I read all the blogs I follow and more, occasionally getting off track and reading new ones. People on many blogs are talking about gardening, raising animals, keeping bees, killing wild animals and fishing in order to feed their family or keep expenses down. At the least, they, like me, have eggs or are planning to get hens. They are grateful for what they can do.
For the last three weeks I have been watching The Waltons. I am on Season 2. John Walton makes similar statements all the time about: catching fish, killing game, raising animals, and how rough it would be if he could not. They have a cow to milk and hens for eggs and eating. They are continually discussing how they are so much better off than people who don't have their advantages. Grandma said she did not know how people in the city managed. They discuss starving people in other places.
The Walton family was incredibly poor, living a hard-scrabble life that is not entirely or even quite borne out by the scripts of the TV series. They count themselves as wealthy in the food arena. Many people on blogs I read have the same ideas and feelings about their incredible good fortune for the opportunity to help feed themselves without always going to the grocery for every bite they need. Of course, some bloggers are straining to reach a certain level of self-sufficiency as far as food and other items they need, canning, sewing, raising a garden, and honing or learning skills that will make them capable of providing for themselves. The Waltons always cook from scratch and make and remake clothing for the large family. Quilts have old clothes and household textiles as their only basis for the pieces in the quilts.

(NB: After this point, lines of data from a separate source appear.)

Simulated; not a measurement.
{"molecule": "Mo(OMe)3", "what": "How trimethoxomolybdenum ionises, takes up an electron and breaks into ions, in the gas", "formula": "C3H9MoO3", "ligands": {"OMe": "methoxo"}, "about": "Each species is calculated as one molecule in vacuum, in its lowest form found. Molecules are chosen to fill series, and some have never been made.", "series": ["The ions of M(OMe)3, in the gas", "The ions of MoX3, in the gas", "The ions of MoCp₃₋ₙ(OMe)ₙ, in the gas", "The ions of MoCl₃₋ₙ(OMe)ₙ, in the gas", "The ions of Mo(OMe)ₙ, in the gas", "Ions by the loss of OMe from M(OMe)3, in the gas", "Ions by the loss of X from MoX3, in the gas", "Ions by the loss of OMe from MoCp₃₋ₙ(OMe)ₙ, in the gas", "Ions by the loss of OMe from Mo(OMe)ₙ, in the gas"], "method": {"program": "PySCF 2.15.1, with density fitting. Our own code converges most of its orbitals, by direct minimisation, moves the atoms, and does some of its sums in a faster order.", "structures": "Relaxed in ωB97X-D3(BJ) and def2-TZVP (def2-SVP on C and H past 12 atoms), with core potentials beyond Kr, and with diffuse s and p functions for an anion. Differences of its forces gave the harmonic vibrations.", "search": "A neutral's shapes, conformers and spins were searched with the learned potential OrbMol-v2, and then with DFT. Each ion was relaxed in its likely spins, first in def2-SVP, from the neutral's structure, from forms that the potential proposed and, with up to 8 atoms, from stretched and bent ones. It's the lowest form that any start reached, even if its bonds changed. Other isomers weren't searched for, and may lie lower.", "energies": "Differences of single points on those structures, with all electrons and scalar relativity (X2C), in x2c-TZVPPall with diffuse s, p and d functions (on H, x2c-TZVPall with a diffuse s). Each electronic state is the lowest found in ωB97X-D3(BJ), and the other methods start from it. Open shells are unrestricted, and so is a singlet where that was found to lower it. The main method is ωB97M-V, whose VV10 term is added after convergence, and B2GP-PLYP is 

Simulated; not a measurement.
{"title": "On amorphous AlF₃, one Al atom takes 3 CH₃ in exchange for the surface's halide", "sort": "ligand exchange", "process": "A model of a step in thermal atomic layer etching. Materials and reagents are varied systematically, so this pair needn't be a known or workable etch.", "surface": "amorphous AlF₃. The reacting atom is one of the top Al atoms, chosen for its low coordination. It starts with 5 F as neighbours, of which 1 F is terminal.", "notation": "Each energy is that of its equation's right side less the left, so it's negative where energy is released. What isn't in square brackets is a gas.", "series": [{"series": "On fluorides and fluorinated surfaces, a metal atom takes 3 CH₃ in exchange for the surface's halide", "what_changes": "the surface", "here": "amorphous AlF₃"}, {"series": "On surfaces of AlF₃, a metal atom takes 3 CH₃ in exchange for the surface's halide", "what_changes": "the face or the site", "here": "amorphous AlF₃"}, {"series": "On amorphous AlF₃, one Al atom takes 3 of an anionic ligand in exchange for the surface's halide", "what_changes": "the ligand", "here": "CH₃"}, {"series": "On amorphous AlF₃, one Al atom takes one CH₃ after another", "what_changes": "their number", "here": 3}, {"series": "On fluorides and fluorinated surfaces, a metal atom takes as many CH₃ as its valence", "what_changes": "the surface", "here": "amorphous AlF₃"}], "method": {"slab": "The slab is the lowest of 16 melts that were quenched within about 25 ps by the learned potential PET-MAD with D3(BJ). Both its sides were relaxed in r²SCAN+rVV10 before its lowest atoms were held. For this record DFT relaxed all but the 46 held atoms of the slab's 104 (Al₂₆F₇₈), in a periodic cell of 11.80 by 11.80 Å at 90° (1.39 nm²) that is 30 Å high.", "dft": "Plane-wave PAW DFT in our DFT code, with a cutoff of 570 eV (around which the plane waves fade out), the Γ point alone, Gaussian smearing of 0.02 eV and a dipole correction. Each gas is one molecule in a box, at the same cutoff. Structures were converged on r²SCAN+rVV10's own forces, to 0.03 eV/Å unless a doubt says otherwise, by our optimiser, in which a learned potential only chooses the next point. Each energy is then a single point with a search for lower electronic states, magnetic ones included. The values in HSE06-D3(BJ), rev-vdW-DF2, RPBE and ωB97M-V are such single points on r²SCAN+rVV10's structures, and not those methods' own minima or saddles. RPBE has no dispersion 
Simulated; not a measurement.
{"formula": "C14H10N2O", "space_group": "P-1", "property": "refractive index and optical absorption", "method": {"name": "r²SCAN+rVV10 by independent particles, moved to HSE06's gap, without excitons, local fields, phonons or spin–orbit coupling", "program": "dft", "known_error": "In our tests on three crystals of molecules or rare-gas atoms the refractive index was 6 to 9% too high, partly because their relaxed cells are denser than the measured ones."}, "notes": ["Local fields, which are strong in a molecule or a molecular ion, would lower the index most along its bonds, and can halve the birefringence, though they hardly changed a carbonate's.", "The onsets rest on HSE06's gap, which is too narrow in such crystals, and leave out excitons, which lower a real edge and so take back much of that error, or reverse it. In our two tests, that gap lay 0.3 and 0.4 eV above the measured edge of absorption.", "Coordinates of k are in the reciprocal axes of the conventional cell.", "The remaining notes are on the crystal's structure and ground state.", "In a crystal of molecules, the gap in r²SCAN+rVV10 was typically 35 to 45% narrower than by G₀W₀ in our tests."], "values": {"refractive_index_at_long_wavelengths": 1.89, "electronic_permittivity": 3.56, "refractive_index_at_589_nm": 1.97, "refractive_index_at_589_nm_by_polarisation": {"at 44° from c": 1.6, "at 51° from c": 2.06, "at 37° from b": 2.21}, "birefringence_at_long_wavelengths": 0.519, "birefringence_at_589_nm": 0.618, "abbe_number": 13, "onset_of_direct_absorption_at_1_per_μm_eV": 3.69, "onset_above_band_gap_eV": 0.03, "onset_of_direct_absorption_at_10_per_μm_eV": 3.71, "direct_absorption_at_589_nm_per_μm": 0, "efficiency_of_an_ideal_solar_cell_0.5_μm_thick_by_direct_absorption_percent": 0.6}, "structure": {"cell": {"a": 7.802, "b": 8.614, "c": 8.761, "alpha": 67.04, "beta": 73.76, "gamma": 74.84}, "sites": [["C", "2i", 0.0026, 0.3322, 0.2183], ["C", "2i", 0.0464, 0.9311, 0.7889], ["C", "2i", 0.0517, 0.5148, 0.7412], ["C", "2i", 0.0635, 0.5961, 0.2152], ["C", "2i", 0.11, 0.7912, 0.7345], ["C", "2i", 0.1295, 0.0446, 0.1171], ["C", "2i", 0.179, 0.3061, 0.121], ["C", "2i", 0.245, 0.5657, 0.1226], ["C", "2i", 0.2428, 0.1607, 0.0733], ["C", "2i", 0.2911, 0.7762, 0.625], ["C", "2i", 0.3194, 0.743, 0.475], ["C", "2i", 0.392, 0.2082, 0.4455], ["C", "2i", 0.4412, 0.8015, 0.6638], ["C", "2i", 0.4918, 0.7343, 0.3752], ["H", "2i", 0.0195, 0.711, 0.248], ["H", "2i", 0.1333, 0.0249, 0.7531], ["H", "2i", 0.188, 0.484, 0.6743], ["H", "2i", 0.18, 0.9315, 0.0807], ["H", "2i", 0.2084, 0.7267, 0.4342], ["H", "2i", 0.2745, 0.1864, 0.4181], ["H", "2i", 0.38, 0.1414, 0.0024], ["H", "2i", 0.4205, 0.3992, 0.01], ["H", "2i", 0.4272, 0.8281, 0.7783], ["H", "2i", 0.4866, 0.2939, 0.7398], ["O", "2i", 0.3594, 0.6601, 0.0839], ["N", "2i", 0.2888, 0.4245, 0.0752], ["N", "2i", 0.3641, 0.2418, 0.5878]], "relaxed_in": "r²SCAN+rVV10", "starting_structure": "a measured one from the Crystallography Open Database"}, "ground_state": {"method": "r²SCAN+rVV10", "program": "dft", "energy_above_hull_meV_per_atom": 184, "magnetic_order": "none"}, "notes_on_the_results": {"notes": ["Every transition is moved up by 0.72 eV, which makes the least direct gap 3.69 eV, as in HSE06. The band gap in HSE06 is 3.67 eV, and without phonons nothing is absorbed between the two.", "The transition across r²SCAN+rVV10's least direct gap, at a point near k = (0.42, 0.46, 0.22), is weak: its Kane energy 2|p|²/m is 0.69 eV, as a mean over polarisations. The first transition at that point whose mean Kane energy is 1 eV or more lies 0.49 eV higher. But absorption is strong just above that gap, so the transition across the least direct gap doesn't describe the edge.", "Some polarisation reaches 1 per μm at 3.69 eV, and at 3.96 eV all of them do, a spread of 0.27 eV. The first polarisation lies at 17° from b and the last at 36° from c, 88° apart.", "Up to 11 eV, the mean ε₂, smoothed by 0.1 eV, has peaks of 5.6 at 4.2 eV, 6.4 at 5.4 eV, 3.8 at 6.2 eV and 1.3 at 8.6 eV."]}, "run_times": {"this_property": ["HSE06 single point with band energies (54 atoms, 3×3×3 k-mesh, bands at 9 k-points): 47 s on 32 vCPUs (Intel Xeon).", "r²SCAN+rVV10 single point with independent-particle optics (54 atoms, 36 k-points, 209 bands, k·p interpolation between the k-points): 37 s on 16 vCPUs (AMD EPYC).", "r²SCAN+rVV10 single point with independent-particle optics (54 atoms, 36 k-points, 1 k-point for the optics, 75 empty bands): 35 s on 16 vCPUs (Intel Xeon).", "Together these used 44 vCPU-minutes."]}}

Oh, to have seven children to pick berries for pies and jam! ...lol. Of course, with the family of eleven members, it takes eleven times as much to feed them as it does to feed me. However, their combined agricultural and homemaking efforts produce more than eleven times what I produce.
Everything any one of the Waltons says resonates with me, echoed by bloggers, unknowingly. Watching these very old episodes reinforces what we may be going through in the short future. Some people actually are having the same hardships and level of deprivation that the Waltons experience.
The Walton family through John Boy's stories and narration values the closeness, family cohesion, and love. I know it is sappy, but I wonder if this economy will bring families closer or divide them further. No, I don't think love will conquer hardship.
Working together seems to be the key for the Waltons, along with mutual respect, and, of course, hard work.
And, I am in love with Ralph Waite (the father) all over again! He really does it for me. It is not just his "John Walton" persona. I like him anywhere I find him. Unfortunately, I have never found him in person, not that I have looked.
Have you ever watched The Waltons? Do you see the similarities in the Depression and now? Would you like to emulate the efforts of the Waltons? Even if it meant giving up a few comforts? Remember, in the first episode, John Boy bought his mother, Olivia, a washing machine. We DON"T want to go overboard with the deprivation part. LOL What would be your greatest deprivation that was also their deprivation? Mine would be AC. Oh, yeah, the Internet and computer. They had electricity and an indoor toilet, so you cannot say those or the washer...lol...at least we did not go back another 100 years to determine what we would miss.